What are my unique skills & abilities? Stuff I can do that benefits me and the people I help

Feeling-specific: → What work gives me energy naturally? When I feel energized, not drained.

→ How do I feel when I'm doing this work? Try the Emotions & Feelings cheat sheet

→ Why do I love this work? What does it mean to you? Why is it important?

People-related: → What do people say I do naturally well? What other people have to study/work hard to be good at.

→ What do people ask me for help with? What people trust or rely on you for.

It's also important to acknowledge what's not working.

Consider what drains you in your current work, job, or in roles you’ve held previously.

Ask yourself:

  • What specifically do you find draining? Is it specific tasks or types of work?

  • What types of colleagues or customers are hard for you to work with?

  • How does your industry influence what you find draining?

It's necessary to explore these factors as they help shape your career compass. This compass must be personal, not too heavily influenced by family, friends, influencers, or peers. It should guide you towards where you want to go and give you a realistic sense of what's possible for you.

The aim is to define the gap between where you want to be and where you currently are. For some, this could be one job or one connection away; for others, it might be a ten-year journey. It's not about comparing your journey to others, but about understanding where you are and identifying your next steps.

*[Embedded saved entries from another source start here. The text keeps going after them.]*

Calculated properties

Formula  Symmetry  Case  Method  Lowest q = 0 optical phonon frequency ν_opt (minus sign if imaginary) [1/cm]  Average ε_∞
MgO3Zn2  P-3m1, No. 164  at a pressure of 6 GPa  PBE  122.0  4.412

Calculated properties

gaseous TaF5(AsH3), name: (arsine)pentafluorotantalum; ωB97X-D3(BJ); shortest Ta-F distance (center to ligand): 1.855 Å; longest Ta-F distance (center to ligand): 1.887 Å; Ta-As distance: 2.808 Å; smallest As-Ta-F angle: 80 degrees; largest As-Ta-F angle: 179 degrees; smallest F-Ta-F angle: 88 degrees
a-InGaZnO4 cooled at a rate of 270 × 10¹² K/s, interstitial H (charge 0; as H on metal; nearest metals Zn at 1.7 Å, Zn at 1.9 Å, In at 2.7 Å, Ga at 2.9 Å and Ga at 3.1 Å); HSE06 on r2SCAN geometries (remark: not checked against measurements; a learned potential made the glass; the structure isn't a minimum in HSE06; this form is never the stable one in HSE06); standard deviation of the whole ESR pattern from In, Ga and H hyperfine splittings: 15.8 mT; standard deviation of the whole ESR pattern from In, Ga and H hyperfine splittings (without the nucleus that adds most): 7.6 mT; participation ratio of the spin (as a share of a cell of about 170 atoms): 0.051
Ni3Hf2Si4 [Cmce], r2SCAN cell and atomic positions, with b > c > a; r2SCAN+SOC; product ρλ of resistivity and mean free path (constant mean free path, along a): 14.4 ×10⁻¹⁶ Ω m²; product ρλ of resistivity and mean free path (constant mean free path, along b): 38.1 ×10⁻¹⁶ Ω m²; product ρλ of resistivity and mean free path (constant mean free path, along c): 19.5 ×10⁻¹⁶ Ω m²; product ρλ of resistivity and mean free path (constant mean free path, from the conductivity's mean over directions): 20.4 ×10⁻¹⁶ Ω m²
the gas-phase reaction SnBr3 → SnBr2 + Br; a collision-limit estimate on ωB97M(2)//PBE0-D3(BJ) (remark: not checked against measurements); log10 of an upper bound on the high-pressure rate constant in s⁻¹ (200 °C): 1.2; log10 of an upper bound on the high-pressure rate constant in s⁻¹ (300 °C): 3.9; log10 of an upper bound on the high-pressure rate constant in s⁻¹ (400 °C): 5.7
baddeleyite-type HfO2, La replacing Hf complexed with a H interstitial defect, net spin moment: 0 μB for charge 0, 1 μB for charge -1; HISS (remark: one charge is never the lowest (negative U)); mass-weighted displacement ΔQ between the charge states (0/-1): 2.41 amu^½ Å; largest displacement of an atom between the charge states (0/-1): 0.17 Å
amorphous phase of In-Ga-Zn-O with 10:1:1 cation stoichiometry, O atom (bonded to 3 In; 3.90 Å from the defect) at interstitial H (charge -1; as H on metal; nearest metals In at 1.9 Å, In at 1.9 Å, In at 2.4 Å, Zn at 2.7 Å and In at 3.0 Å); DFT (r2SCAN) (remark: such values missed their lab check; a learned potential made the glass; usually not the lowest form at this charge; the sign means little, as η is near 1); quadrupole coupling C_Q of ¹⁷O: 2.62 MHz; field-gradient asymmetry η: 0.92
Cu [Fm-3m], substitutional-interstitial F-O pair (F on the Cu site), separated by 3.26 Å, 1 host atom adjacent to both, 6 Cu around O, 108-site supercell; DFT (r2SCAN); change in the relaxation volume on pairing: 1.0 Å³; largest displacement of a host atom: 0.32 Å; Bader charge of F: -0.76 e; shortest F-Cu distance: 2.17 Å; displacement of F off the lattice site: 0.67 Å; Bader charge of O: -1.14 e
the reaction CCHCHC* → CCHCC* + H* on Mo(110); RPBE//rev-vdW-DF2 (remark: not checked against measurements); reaction energy (each species adsorbed separately): 0.08 eV
hydrogenated amorphous silicon, with 10% H (modelled as H12Si108), one CH4 molecule, at one cell's bottleneck, in a ring of 16 Si atoms, centred 1.46 Å from the nearest atom of the undisturbed glass, closest contact H to H 1.82 Å, at the transition state; r2SCAN+rVV10 (remark: a learned potential made the glass); harmonic wavenumber of the guest with the glass held still (7th highest mode): 1330 cm-1; harmonic wavenumber of the guest with the glass held still (8th highest mode): 1310 cm-1; harmonic wavenumber of the guest with the glass held still (9th highest mode): 1300 cm-1; harmonic wavenumber of the guest with the glass held still (10th highest mode): 600 cm-1; harmonic wavenumber of the guest with the glass held still (11th highest mode): 430 cm-1; harmonic wavenumber of the guest with the glass held still (12th highest mode): 360 cm-1
otherwise clean Si(111)-2×2 with adatoms, reaction H* + H* → H2(g) (recombinative desorption) at an adatom and the nearest rest atom (Si-H and Ge-H), surface supercell of 1.54 nm²; r2SCAN+rVV10; H-H distance at the transition state (a bond that the reaction forms): 0.98 Å; Si-H distance at the transition state (a bond that the reaction breaks): 1.80 Å; Ge-H distance at the transition state (a bond that the reaction breaks): 1.88 Å; lower bound on the transition state's imaginary frequency: 571 cm-1
polar orthorhombic (Pca21) ZrO2 with Sr on 6.25% of the cation sites and compensating vacancies on 3.12% of the O sites, single-domain (111) epitaxial film at -2% in-plane biaxial strain, single Zr30Sr2O62 SQS, 1 ∥ long axis, 3 ∥ polarization defined relative to the fluorite phase; r2SCAN+rVV10 (remark: not checked against measurements; functionals disagree widely); piezoelectric constant d33,f of a clamped film (along its normal): -7.02 pm/V
the bcc Mo(110) / about 10 Å of melt-quenched Ti3SiN4 / bcc Mo(110) junction, the lowest in energy of 3 small samples, listed from the bottom up, close-packed rows parallel; LAK + Landauer transport (remark: the same calculation in r2SCAN missed its lab check on sharp joins of pure metals; a learned potential made the glass); specific resistance: 5.58 fΩ m²; mean electron reflection probability: 86.2 %; Landauer conductance per area: 0.1545 ×10¹⁵ S/m²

Should you pursue a passion, or leverage your skills?

A topic that I frequently encounter is the need to find work that you're passionate about.

For some of us, it's important to avoid work we’re too passionate about, especially if we can be heavily impacted by challenges and setbacks. For example, if you worked in the political space, a failed campaign could be draining and potentially devastating for some people.

The current line of thinking is that it’s more important to focus on skills and abilities.

This means focusing on:
  • What you have already achieved?

  • What you are capable of doing next?

  • How do those skills serve your future?

Your resume is a tool to highlight and market your skills, but people need to be prepared to share authentic, insightful stories about their experiences in interviews and networking calls.

I call this work “Career Storytelling,” and it’s a skill you can develop on your own, or with support. If you’d like to learn more about how to approach this, check out my Guide to Career Storytelling.

In the end, this is all about framing. A job can be very meaningful one moment, and a change in life circumstances can alter your perspective and mindset, changing how you view your work.

It's about knowing what this next job will contribute to your career path, whether that's a paycheck, a new skill, a relationship, or experience.

It's crucial to stay in touch with your mindset and be aware of the framing you're using. If something changes in how you view your job, you either need to adjust your mindset or make a change in your job or environment. These two things are deeply interconnected.